This was my favourite exercise so far. Calculating values of p’ and q’ was fairly easy. Applying the $$T_{pq}$$ transformation twice and factoring out a and b in each case did the trick.

$$ T_{pq} $$ is defined as:

$$ \begin{aligned} &a \leftarrow bq + aq + ap \ &b \leftarrow bp + aq \end{aligned} $$

We’re told applying $$T_{pq}$$ twice has the same effect as applying $$T_{p’q’}$$ once.
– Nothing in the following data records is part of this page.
Surrogate-model predictions (not first-principles results):

an ML model of the study of a defect (r2SCAN, against HSE06's band edges, with one trapped carrier's self-interaction removed) run on tetragonal AlRbTe2 (space group I-42d), Be on the Al site (remark: further charges may be stable) finished: defect formation energy for a midgap Fermi level, minimized over the allowed atomic chemical potentials = 0.01 eV
an ML model of the study of a defect (r2SCAN, against HSE06's band edges) run on SnGe2Si (space group I-42d), interstitial H (remark: further charges may be stable) finished: defect formation energy for a midgap Fermi level, minimized over the allowed atomic chemical potentials = 1.88 eV
ML-r2SCAN with HSE06 band edges run on orthorhombic C10H14 (space group Pnnm), C monovacancy, under the most favorable growth conditions for the defect (remark: further charges may be stable) finished: energy of defect formation with the Fermi level at the gap centre = 0.93 eV
an ML model of the study of a defect (r2SCAN, against HSE06's band edges) run on Pb2ZrTiO6 (space group I4mm), Bi on Pb's site (remark: further charges may be stable) finished: defect formation energy for a midgap Fermi level, minimized over the allowed atomic chemical potentials = -0.12 eV
ML-r2SCAN with HSE06 band edges run on rhombohedral TiCaN2 (space group R-3m), Dy on the Ca site, under the most favorable growth conditions for the defect (remark: further charges may be stable) finished: energy of defect formation with the Fermi level at the gap centre = -0.64 eV
ML-r2SCAN with HSE06 band edges run on orthorhombic ScYO3 (space group Pnma), Sc on the Y site, under the most favorable growth conditions for the defect (remark: further charges may be stable) finished: energy of defect formation with the Fermi level at the gap centre = 0.65 eV
ML-r2SCAN+rVV10 with HSE06 band edges run on trigonal Ca2SiS4 (space group P-3m1), Si self-interstitial, under the most favorable growth conditions for the defect (remark: further charges may be stable) finished: energy of defect formation with the Fermi level at the gap centre = 3.15 eV
ML-r2SCAN with HSE06 band edges run on trigonal ZnMgO2 (space group P3m1), Li on the Mg site, under the most favorable growth conditions for the defect (remark: further charges may be stable) finished: energy of defect formation with the Fermi level at the gap centre = 0.62 eV
ML-r2SCAN with HSE06 band edges run on triclinic CdGe2O5 (space group P-1), Ge monovacancy, under the most favorable growth conditions for the defect (remark: further charges may be stable) finished: energy of defect formation with the Fermi level at the gap centre = 6.02 eV
an ML model of the study of a defect (r2SCAN, against HSE06's band edges) run on monoclinic ZnHgAs4 (space group Pc), N at an interstitial site (remark: further charges may be stable) finished: defect formation energy for a midgap Fermi level, minimized over the allowed atomic chemical potentials = 3.38 eV
ML-r2SCAN with HSE06 band edges run on cubic Al3InAs4 (space group P-43m), O on the As site, under the most favorable growth conditions for the defect (remark: further charges may be stable) finished: energy of defect formation with the Fermi level at the gap centre = 2.84 eV
an ML model of the study of a defect (r2SCAN+rVV10, against HSE06's band edges) run on triclinic SnIn5Sb3Te (space group P1), Cd at an interstitial site (remark: further charges may be stable) finished: defect formation energy for a midgap Fermi level, minimized over the allowed atomic chemical potentials = 1.15 eV
an ML model of the study of a defect (r2SCAN+rVV10, against HSE06's band edges) run on HgS (space group P3221), As on S's site (remark: further charges may be stable) finished: defect formation energy for a midgap Fermi level, minimized over the allowed atomic chemical potentials = 0.75 eV
an ML model of the study of a defect (r2SCAN, against HSE06's band edges) run on orthorhombic SmCsGeS4 (space group P2_12_12_1), Ba on the Cs site (remark: further charges may be stable) finished: defect formation energy for a midgap Fermi level, minimized over the allowed atomic chemical potentials = 0.47 eV
ML-r2SCAN+rVV10 with HSE06 band edges run on cubic InP (space group F-43m), Rh on the P site, under the most favorable growth conditions for the defect (remark: further charges may be stable) finished: energy of defect formation with the Fermi level at the gap centre = 2.38 eV
ML-r2SCAN with HSE06 band edges run on rhombohedral Ba7ZrB6O18 (space group R-3), Se on the O site, under the most favorable growth conditions for the defect (remark: further charges may be stable) finished: energy of defect formation with the Fermi level at the gap centre = 1.52 eV
ML-r2SCAN with HSE06 band edges run on monoclinic Bi3ScY4O12 (space group P2/m), Cl on the O site, under the most favorable growth conditions for the defect (remark: further charges may be stable) finished: energy of defect formation with the Fermi level at the gap centre = 2.02 eV
ML-r2SCAN with HSE06 band edges run on tetragonal CaSe3 (space group P-42_1m), Se monovacancy, under the most favorable growth conditions for the defect (remark: further charges may be stable) finished: energy of defect formation with the Fermi level at the gap centre = 0.80 eV
an ML model of the study of a defect (r2SCAN, against HSE06's band edges) run on Y2SiO5 (space group C2/c), interstitial Au (remark: further charges may be stable) finished: defect formation energy for a midgap Fermi level, minimized over the allowed atomic chemical potentials = 3.39 eV
an ML model of the study of a defect (r2SCAN, against HSE06's band edges, with one trapped carrier's self-interaction removed) run on hexagonal Be4Se3S (space group P6_3mc), vanadium on the Se site (remark: further charges may be stable) finished: defect formation energy for a midgap Fermi level, minimized over the allowed atomic chemical potentials = 3.02 eV
ML-r2SCAN+rVV10 with HSE06 band edges run on CuGa5S8 (space group C2), Co on Cu's site, in the growth that favours it most (remark: further charges may be stable) finished: energy of defect formation with the Fermi level at the gap centre = 0.13 eV
an ML model of the study of a defect (r2SCAN+rVV10, against HSE06's band edges) run on PbS (space group Pnma), interstitial H (remark: further charges may be stable) finished: defect formation energy for a midgap Fermi level, minimized over the allowed atomic chemical potentials = 1.14 eV
ML-r2SCAN with HSE06 band edges run on trigonal Y4La2S9 (space group P-3c1), La on the Y site, under the most favorable growth conditions for the defect (remark: further charges may be stable) finished: energy of defect formation with the Fermi level at the gap centre = 0.21 eV
an ML model of the study of a defect (r2SCAN, against HSE06's band edges) run on monoclinic As2TeS2 (space group C2/c), Te on the S site (remark: further charges may be stable) finished: defect formation energy for a midgap Fermi level, minimized over the allowed atomic chemical potentials = 0.07 eV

Applying $$T_{pq}$$ twice gives:

$$ a \leftarrow (bp+aq)q + (bq+aq+ap)q + (bq+aq+ap)p $$

Which can be simplified to:

$$ a \leftarrow b(2pq+q^2) + a(2pq+q^2) + a(q^2+p^2) $$

Similarly for b:

$$ \begin{aligned} &b \leftarrow (bp+aq)p + (bq+aq+ap)q \ &b \leftarrow b(p^2+q^2) + a(2pq+q^2) \end{aligned} $$

And by simple comparision, we get:

$$ \begin{aligned} &p’ \leftarrow p^2 + q^2 \ &q’ \leftarrow 2pq + q^2 \end{aligned} $$

Which can now simply be put into the fib-iter procedure.

(define (fib n)
  (fib-iter 1 0 0 1 n))

(define (fib-iter a b p q count)
  (cond ((= count 0) b)
        ((even? count)
         (fib-iter a
                   b
                   (+ (square p) (square q))
                   (+ (* 2 p q) (square q))
                   (/ count 2)))
        (else (fib-iter (+ (* b q) (* a q) (* a p))
                        (+ (* b p) (* a q))
                        p
                        q
                        (- count 1)))))

(define (square x) (* x x))